One 53.7-metre yacht with a designer interior, a spa pool, waterfall and wine   cellar is relegated to second best.

“The real diamond of the Kremlin flotilla,” the report says, is a five-decked   yacht with a jacuzzi, barbecue, a maple wood colonnade and a huge bathroom   faced in marble.

A 930-hectare (2,300-acre) residence on Lake Valdai in northwestern Russia has   a cinema, a bowling alley and a “presidential church”, the report said.

It said a little-known three-storey residence near Saratov, on the Volga river   southeast of Moscow, has German chandeliers and Italian furniture, and   features a billiard room, a winter garden, a pool and sauna.

While not addressing Putin’s personal wealth directly – the president once   dismissed talk of him being a billionaire as snot picked from noses of   Western reporters and smeared on paper – it squarely challenges the image he   offers of himself as a modest servant of the state, and paints him rather as   a callous, Nero-like figure, ignoring Russia’s persistent problems.

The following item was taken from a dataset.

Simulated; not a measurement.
{"formula": "TcO2", "space_group": "P2_1/c", "property": "lattice thermal conductivity", "of": {"temperature_K": 300}, "method": {"name": "the phonons' Boltzmann equation with three-phonon, four-phonon and isotope scattering but none by spins, and wave-like tunnelling between branches, on forces from r²SCAN", "program": "The DFT code, phono3py 4.13 and FourPhonon 1.3, with our own scripts for the force constants", "known_error": "In our test of r²SCAN near 300 K on 44 crystals that are bonded in three dimensions, it lay typically 13% above single crystals' measured values and 50% above polycrystals', and one in ten was off by a factor of 2. None of those was a metal or a magnet, or held hydrogen."}, "notes": ["The conductivity is a mean over directions, for the perfect lattice as it is at 0 K, whether or not that survives to this temperature.", "The force constants were fitted to the forces in 58 randomly displaced supercells, with Born charges found by perturbation theory with PBEsol+U, on the crystal as relaxed in that, with a U of 3.5 eV on Tc.", "The forces are those of the antiferromagnetic state that was calculated, at 0 K. Heat that the spins carry is left out, and so is their scattering of phonons. That scattering would lower the lattice's part, above all where the spins are disordered. In our test at 300 K, MnF₂, MnO and MnTe, and NiO and Fe₂O₃ with a U, came out at 0.7 to 1.4 times their measured conductivities, but Cr₂O₃ at 3.4 times.", "The strongest bonds set the cubic forces' share, which says little of a loosely held atom.", "The carriers' medians are weighted by the heat that each mode carries, and that of the free path needn't be the product of the other two. These medians follow whichever modes still carry the heat, so more scattering can raise them.", "Branches are counted from the lowest at each wavevector.", "The phonons' mesh has 729 wavevectors, and a listed mode's share of the heat is that of all its equivalent wavevectors together. The modes nearest Γ also stand for the longer waves that the mesh misses, so their shares, and those of the lowest frequencies, depend on the mesh.", "Tunnelling between branches is in the conductivity, and is left out of the shares of the heat and of the medians.", "The grains' walls are taken to scatter every phonon. The values by axis within one grain include tunnelling.", "An element's sites are numbered in the order in which the structure lists them.", "The heat capacity and the diffusivity too are the vibrations' alone.", "Tc is taken as one isotope, and the defects that radioactive decay leaves in a real crystal, which lower its conductivity, are left out.", "Wavevectors q are in the reciprocal axes of the conventional cell.", "The remaining notes are on the crystal's structure and ground state.", "r²SCAN can choose the wrong magnetic order, or give one to a crystal that really has none."], "caution": "The crystal's structure or ground state is in some doubt; see the notes after the results.", "structure": {"cell": {"a": 5.508, "b": 4.804, "c": 5.533, "beta": 117.84}, "sites": [["Tc", "4e", 0.2375, 0.0079, 0.2208], ["O", "4e", 0.1139, 0.7015, 0.3791], ["O", "4e", 0.3938, 0.1839, 0.5944]], "relaxed_in": "r²SCAN", "starting_structure": "a calculated one from the Materials Project"}, "values": {"conductivity_W_per_m_K": 30, "conductivity_by_axis_W_per_m_K": {"a": 28, "b": 36, "c": 29}, "principal_conductivities_W_per_m_K": [22, 32, 36], "isotopically_pure_conductivity_W_per_m_K": 30, "conductivity_in_100_nm_grains_W_per_m_K": 16, "conductivity_by_axis_within_one_100_nm_grain_W_per_m_K": {"a": 15, "b": 18, "c": 16}, "frequency_below_which_heat_is_carried_in_100_nm_grains_cm-1": {"50%": 135, "90%": 274}, "percent_of_heat_by_the_lowest_three_branches_in_100_nm_grains": 59, "lattice_thermal_diffusivity_mm2_per_s": 11, "isochoric_heat_capacity_MJ_per_m3_K": 2.78, "heat_carriers": {"median_free_path_nm": 82, "median_speed_km_per_s": 3.9, "median_lifetime_ps": 17, "percent_of_heat_capacity_that_carries_half_the_heat": 1.5}, "frequency_below_which_heat_is_carried_cm-1": {"50%": 102, "90%": 232}, "percent_of_heat_by_frequency_cm-1": {"0 to 50": 18, "50 to 100": 32, "100 to 150": 22, "150 to 200": 13, "200 to 250": 9, "250 to 300": 3, "over 300": 4}, "percent_of_heat_by_branch": {"1": 32, "2": 25, "3": 17, "4": 6, "5": 2, "6": 2, "7 to 36": 15}, "modes_that_carry_the_most_heat": [{"branch": 1, "at": "q = (0, 1/9, 0)", "equivalent_wavevectors": 2, "frequency_cm-1": 32, "speed_km_per_s": 4.1, "lifetime_ps": 340, "percent_of_heat": 3.5}, {"branch": 1, "at": "q = (1/9, 0, −1/9)", "equivalent_wavevectors": 2, "frequency_cm-1": 30, "speed_km_per_s": 3.9, "lifetime_ps": 320, "percent_of_heat": 2.5}, {"branch": 2, "at": "q = (1/9, 1/9, −1/9)", "equivalent_wavevectors": 4, "frequency_cm-1": 44, "speed_km_per_s": 3.9, "lifetime_ps": 160, "percent_of_heat": 2.4}, {"branch": 3, "at": "q = (0, 1/9, 0)", "equivalent_wavevectors": 2, "frequency_cm-1": 57, "speed_km_per_s": 7.3, "lifetime_ps": 67, "percent_of_heat": 2.1}, {"branch": 3, "at": "q = (1/9, 1/9, 0)", "equivalent_wavevectors": 4, "frequency_cm-1": 84, "speed_km_per_s": 7.7, "lifetime_ps": 24, "percent_of_heat": 1.3}, {"branch": 3, "at": "q = (0, 1/9, 1/9)", "equivalent_wavevectors": 4, "frequency_cm-1": 86, "speed_km_per_s": 7.8, "lifetime_ps": 22, "percent_of_heat": 1.3}, {"branch": 1, "at": "q = (1/9, 2/9, −1/9)", "equivalent_wavevectors": 4, "frequency_cm-1": 66, "speed_km_per_s": 6.9, "lifetime_ps": 35, "percent_of_heat": 1.2}, {"branch": 2, "at": "q = (1/9, 0, 0)", "equivalent_wavevectors": 2, "frequency_cm-1": 36, "speed_km_per_s": 5.0, "lifetime_ps": 91, "percent_of_heat": 1.2}], "heat_capacity_weighted_anharmonic_linewidth_percent_of_frequency": 0.75, "cubic_forces_at_classical_thermal_displacements_percent_of_harmonic": 13, "four_phonon_percent_of_heat_carrying_phonons_scattering": 2, "tunnelling_percent_of_conductivity": 1}, "ground_state": {"method": "r²SCAN", "program": "dft", "energy_above_hull_meV_per_atom": 0, "magnetic_order": "antiferromagnetic"}, "notes_on_the_results": {"notes": ["The direction of the lowest principal value lies 28° from the normal to b and c.", "The conductivity would be 2% higher without four-phonon scattering, and 1% lower in the relaxation-time approximation.", "Our own correction for the longest sound waves, which phono3py's mesh samples poorly, gives 11% of the conductivity.", "By the fitted force constants, the lowest optical mode at Γ is 119 cm⁻¹, with 99% of its kinetic energy on O (65% on O1 and 33% on O2); and the lowest mode of the waves that double the cell, at q = (1/2, 1/2, 1/2), is 115 cm⁻¹, with 86% of its kinetic energy on Tc and 14% on O. A mode can be low because its atoms are heavy, so these shares needn't show which atom is held most loosely.", "A separate calculation of its harmonic spectrum, by frozen waves, found no imaginary mode at its own wavevectors.", "The remaining notes are on the crystal's structure and ground state.", "Without a U, the gap in r²SCAN of a compound with moments on an open d shell can be several times too narrow."]}, "run_times": {"this_property": ["Drawing of randomly displaced supercells: 3 s on 4 vCPUs (AMD EPYC).", "r²SCAN single point, 62 runs (spin-polarised): from 77 s (72 atoms, 36 k-points) to 6.5 min (120 atoms, 48 k-points) on 16 vCPUs (AMD EPYC), summing to 2.4 h.", "PBEsol+U single point (24 atoms, 32 k-points, spin-polarised): 14 s on 4 vCPUs (AMD EPYC).", "PBEsol+U single point (24 atoms, 144 k-points, spin-polarised): 7 s on 16 vCPUs (AMD EPYC).", "PBEsol+U relaxation, 2 runs (24 atoms, 32 k-points, spin-polarised): 7 s (2 steps) and 12 s (9 steps) on 16 vCPUs (AMD EPYC).", "PBEsol+U single point with band energies, 3 runs (24 atoms, 144 k-points, spin-polarised): from 15 s (bands at 30 k-points) to 30 s (bands at 104 k-points) on 16 vCPUs (AMD EPYC), summing to 64 s.", "PBEsol+U DFPT permittivity and Born charges with their ground state (24 atoms, 105 k-points, further k-points of its own for the field's response, spin-polarised): 73 s on 16 vCPUs (AMD EPYC).", "phono3py and FourPhonon, phonon Boltzmann transport with three-phonon scattering and randomly sampled four-phonon processes, after a fit of force constants to given forces (12 atoms, 729 three-phonon q-points): 6.8 min on 16 vCPUs (AMD EPYC).", "Together these used 42 vCPU-hours."]}}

“Russia is continuing to die out … the country has lost more than five   million people, an African level of corruption has fettered the business   activity and daily life of the country, and Russia’s dependence on natural   resources has only deepened during the years of Putin’s rule,” the report   said.

Putin often refers to himself in public as “your humble servant”. In a   declaration filed this year, the report said, Putin reported an income of   3.6 million roubles ($113,000) and listed three old domestic cars and a   trailer hitch handed down by his father as the vehicles he owns.

The report juxtaposes that with a description of some of the 700 automobiles   at the disposal of the presidential administration, including an armoured   Mercedes limousine Putin can use to commute to the Kremlin from his country   estate.

In addition to that suburban Moscow residence, Novo-Ogaryovo, and Bocharov   Ruchei, his summer base in the Black Sea resort of Sochi, Putin also has the   run of two palaces by the Baltic, villas on the Volga and a ski lodge in a   nature reserve in the Caucasus Mountains, the report says.

Among the watches, a potent symbol of personal wealth among Russians since the   collapse of communism, the report listed five made by Blancpain of   Switzerland and one made by the German firm A. Lange & Soehne as among the   most valuable in the collection.

Nemtsov and Martynyuk suggested money used on the upkeep of the residences and   other presidential assets would be better spent for the public good.

Putin’s spokesman and other Kremlin officials could not immediately be reached   for comment on the report.

Nemtsov, a deputy prime minister in the 1990s, has become one of Putin’s   fiercest critics and was among the leaders of a series of protests over the   past winter.

The protests began over allegations of fraud in parliamentary election won by   Putin’s ruling party last December and followed concern about his plan,   announced last September, to return to the presidency after four years as   prime minister.

Putin has not ruled out running for re-election in 2018, but a poll by the   independent Levada Centre this month found that a majority of Russians would   prefer someone else replace him.